Extracted text:
[DFDL-WG] Action 315: fn:count(.), fn:exists(.)

Thu Dec 10 13:48:09 EST 2020

Action 315 ... IBM DFDL and Daffodil do not have any tests of significance 
that use self/parent, for the set of affected functions.  Proposal is to 
make such usage a SDE.  Say now if this is a problem.

Regards

Steve Hanson
IBM Hybrid Integration, Hursley, UK
Architect, IBM DFDL
Co-Chair, OGF DFDL Working Group
smh at uk.ibm.com
tel:+44-1962-815848
mob:+44-7717-378890
Note: I work Tuesday to Friday 

From:   Mike Beckerle <mbeckerle.dfdl at gmail.com>
To:     Steve Lawrence <slawrence at tresys.com>
Cc:     DFDL-WG <dfdl-wg at ogf.org>
Date:   06/11/2020 21:23
Subject:        [EXTERNAL] Re: [DFDL-WG] Action 315: fn:count(.), 
fn:exists(.)
Sent by:        "dfdl-wg" <dfdl-wg-bounces at ogf.org>

Yes I think that would be disallowed. 

I think dfdl:occursIndex() is the function to call to decide if you are at 
index 1 or not.

However, we only have dfdl:occursIndex() defined for the innermost array. 
There's no way to ask for the current index of an enclosing array of the 
nest.

Mike Beckerle | OGF DFDL Workgroup Co-Chair | Owl Cyber Defense | 
www.owlcyberdefense.com
Please note: Contributions to the DFDL Workgroup's email discussions are 
subject to the OGF Intellectual Property Policy

On Thu, Nov 5, 2020 at 4:07 PM Steve Lawrence <slawrence at tresys.com> 
wrote:
I know of uses where fn:count has been used as a way to keep a running
sum via inputValueCalc. For example:

  <xs:element name="root">
    <xs:complexType>
      <xs:sequence>
        <xs:element name="array" maxOccurs="unbounded">
          <xs:complexType>
            <xs:sequence>
              <xs:element name="val" type="xs:int" ... />
              <xs:element name="sum" type="xs:int"
                dfdl:inputValueCalc="{
                  if (fn:count(../../array) eq 1)
                  then ../val
                  else ../../array[fn:count(../../array) - 1]/sum
                }" />
            </xs:sequence>
          </xs:complexType>
        </xs:element>
        <xs:element name="total" type="xs:int"
          dfdl:inputValueCalc="{ ../array[fn:count(../array)]/sum }" />
      </xs:sequence>
    </xs:complexType>
  </xs:element>

Would something like this no longer be allowed under this proposal?

On 11/5/20 3:42 PM, Mike Beckerle wrote:
> There are 4 functions which operate on the infoset and it is unclear 
their 
> behavior depending on when they are evaluated during parse/unparse.
> 
> The 4 functions are fn:count, fn:exists, fn:exactly-one, and fn:empty.
> 
> The behavior when unparsing is less problematic, because one could 
simply 
> require the infoset nodes being referenced to be fully-constructed 
before these 
> functions are allowed to evaluate.
> 
> However, when parsing the behavior is more subtle, and unparsing may 
want to be 
> made consistent with decisions about behavior for parsing.
> 
> Our call minutes about this action item suggest reviewing the 
known-to-exist and 
> known-not-to-exist definitions to see whether these function definitions 
should 
> be defined in terms of that. I have reviewed those sections, and so far 
I'm not 
> sure they will contribute.

Your tasks:
A – Using the thread on Action 315, please mark each statement yes or no according to whether it agrees with the thread, and quote the deciding words exactly: (i) dfdl:occursIndex() is defined for every enclosing array of a nest; (ii) the behavior of the functions is less problematic when unparsing; (iii) IBM DFDL and Daffodil have significant tests using self/parent for the affected functions.
B – Which 4 functions does the thread on Action 315 name as operating on the infoset?

Data shown:
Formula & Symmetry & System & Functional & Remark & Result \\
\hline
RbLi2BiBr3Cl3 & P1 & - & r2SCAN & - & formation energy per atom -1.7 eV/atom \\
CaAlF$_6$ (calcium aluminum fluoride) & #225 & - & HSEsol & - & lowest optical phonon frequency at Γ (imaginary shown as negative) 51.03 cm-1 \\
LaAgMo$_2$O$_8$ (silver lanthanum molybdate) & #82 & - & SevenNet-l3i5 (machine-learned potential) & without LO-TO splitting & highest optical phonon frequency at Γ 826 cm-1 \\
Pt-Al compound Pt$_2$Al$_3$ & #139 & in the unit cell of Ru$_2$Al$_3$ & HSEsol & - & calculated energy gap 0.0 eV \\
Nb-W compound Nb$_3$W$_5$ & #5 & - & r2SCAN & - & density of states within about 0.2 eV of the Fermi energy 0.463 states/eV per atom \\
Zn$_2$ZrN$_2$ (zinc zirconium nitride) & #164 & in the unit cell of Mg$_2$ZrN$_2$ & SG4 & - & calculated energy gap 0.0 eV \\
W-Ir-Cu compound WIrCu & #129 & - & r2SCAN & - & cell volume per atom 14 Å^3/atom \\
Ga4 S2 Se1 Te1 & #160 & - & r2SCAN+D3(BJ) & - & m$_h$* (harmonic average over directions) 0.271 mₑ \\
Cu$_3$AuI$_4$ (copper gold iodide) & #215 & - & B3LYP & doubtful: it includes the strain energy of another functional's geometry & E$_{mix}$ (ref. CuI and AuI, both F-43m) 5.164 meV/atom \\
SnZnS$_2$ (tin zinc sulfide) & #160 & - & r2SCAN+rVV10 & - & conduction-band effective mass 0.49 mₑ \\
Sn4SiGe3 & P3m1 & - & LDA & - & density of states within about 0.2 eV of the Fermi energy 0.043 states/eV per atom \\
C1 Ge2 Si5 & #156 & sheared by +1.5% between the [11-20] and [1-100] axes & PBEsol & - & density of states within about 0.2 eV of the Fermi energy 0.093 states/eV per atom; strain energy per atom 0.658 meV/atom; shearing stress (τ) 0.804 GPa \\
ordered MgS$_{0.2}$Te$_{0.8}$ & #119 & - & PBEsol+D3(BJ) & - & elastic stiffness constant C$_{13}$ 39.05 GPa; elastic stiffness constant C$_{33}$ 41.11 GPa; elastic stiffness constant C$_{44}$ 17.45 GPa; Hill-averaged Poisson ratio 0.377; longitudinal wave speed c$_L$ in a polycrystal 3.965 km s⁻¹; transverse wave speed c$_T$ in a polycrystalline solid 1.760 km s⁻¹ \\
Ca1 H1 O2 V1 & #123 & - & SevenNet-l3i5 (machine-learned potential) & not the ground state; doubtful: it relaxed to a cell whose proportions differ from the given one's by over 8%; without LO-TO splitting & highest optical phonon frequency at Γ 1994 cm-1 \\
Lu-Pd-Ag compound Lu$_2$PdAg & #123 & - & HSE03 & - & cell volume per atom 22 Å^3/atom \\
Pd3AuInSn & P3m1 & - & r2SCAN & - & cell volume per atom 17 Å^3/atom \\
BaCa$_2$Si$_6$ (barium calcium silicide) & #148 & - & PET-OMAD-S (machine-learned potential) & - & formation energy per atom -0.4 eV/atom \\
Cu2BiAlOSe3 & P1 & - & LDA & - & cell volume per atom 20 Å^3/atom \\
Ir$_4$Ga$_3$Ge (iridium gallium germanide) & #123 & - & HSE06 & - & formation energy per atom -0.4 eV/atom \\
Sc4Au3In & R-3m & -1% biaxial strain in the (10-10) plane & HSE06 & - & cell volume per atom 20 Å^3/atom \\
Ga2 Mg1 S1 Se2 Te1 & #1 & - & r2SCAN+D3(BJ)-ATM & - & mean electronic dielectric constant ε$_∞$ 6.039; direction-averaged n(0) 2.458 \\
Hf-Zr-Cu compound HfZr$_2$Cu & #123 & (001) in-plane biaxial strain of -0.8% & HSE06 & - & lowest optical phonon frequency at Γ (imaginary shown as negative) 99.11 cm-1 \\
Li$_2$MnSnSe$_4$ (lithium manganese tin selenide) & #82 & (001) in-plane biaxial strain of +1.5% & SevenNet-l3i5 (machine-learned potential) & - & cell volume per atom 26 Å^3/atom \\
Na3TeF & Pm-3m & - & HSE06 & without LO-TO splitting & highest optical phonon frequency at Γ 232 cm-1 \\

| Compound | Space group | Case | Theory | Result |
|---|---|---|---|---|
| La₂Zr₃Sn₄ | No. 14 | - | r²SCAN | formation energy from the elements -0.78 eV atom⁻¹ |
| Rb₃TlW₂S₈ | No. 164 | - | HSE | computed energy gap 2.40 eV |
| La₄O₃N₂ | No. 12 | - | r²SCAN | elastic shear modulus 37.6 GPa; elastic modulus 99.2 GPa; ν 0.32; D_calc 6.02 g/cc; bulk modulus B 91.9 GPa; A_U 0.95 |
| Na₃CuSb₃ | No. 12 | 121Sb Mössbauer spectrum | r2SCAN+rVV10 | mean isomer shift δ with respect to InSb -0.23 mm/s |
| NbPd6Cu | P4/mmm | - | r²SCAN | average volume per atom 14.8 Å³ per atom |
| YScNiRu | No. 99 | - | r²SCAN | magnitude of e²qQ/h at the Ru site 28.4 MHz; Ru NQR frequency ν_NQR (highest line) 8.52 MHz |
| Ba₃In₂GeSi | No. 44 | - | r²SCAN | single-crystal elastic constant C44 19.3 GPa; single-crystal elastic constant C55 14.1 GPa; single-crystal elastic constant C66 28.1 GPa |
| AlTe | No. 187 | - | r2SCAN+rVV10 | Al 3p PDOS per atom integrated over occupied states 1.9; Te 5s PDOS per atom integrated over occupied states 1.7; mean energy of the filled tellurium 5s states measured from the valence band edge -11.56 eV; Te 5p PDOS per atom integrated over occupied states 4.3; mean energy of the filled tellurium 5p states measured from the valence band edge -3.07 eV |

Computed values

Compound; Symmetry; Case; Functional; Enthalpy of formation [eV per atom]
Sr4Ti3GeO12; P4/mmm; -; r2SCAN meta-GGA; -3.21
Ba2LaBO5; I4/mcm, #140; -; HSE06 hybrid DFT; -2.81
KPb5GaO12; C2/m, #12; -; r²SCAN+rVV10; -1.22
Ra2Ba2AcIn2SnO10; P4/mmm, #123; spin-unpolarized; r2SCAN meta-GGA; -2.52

Answers for this exercise:
A –
(i) No: "we only have dfdl:occursIndex() defined for the innermost array"
(ii) Yes: "The behavior when unparsing is less problematic"
(iii) No: "IBM DFDL and Daffodil do not have any tests of significance"

B – fn:count, fn:exists, fn:exactly-one, and fn:empty.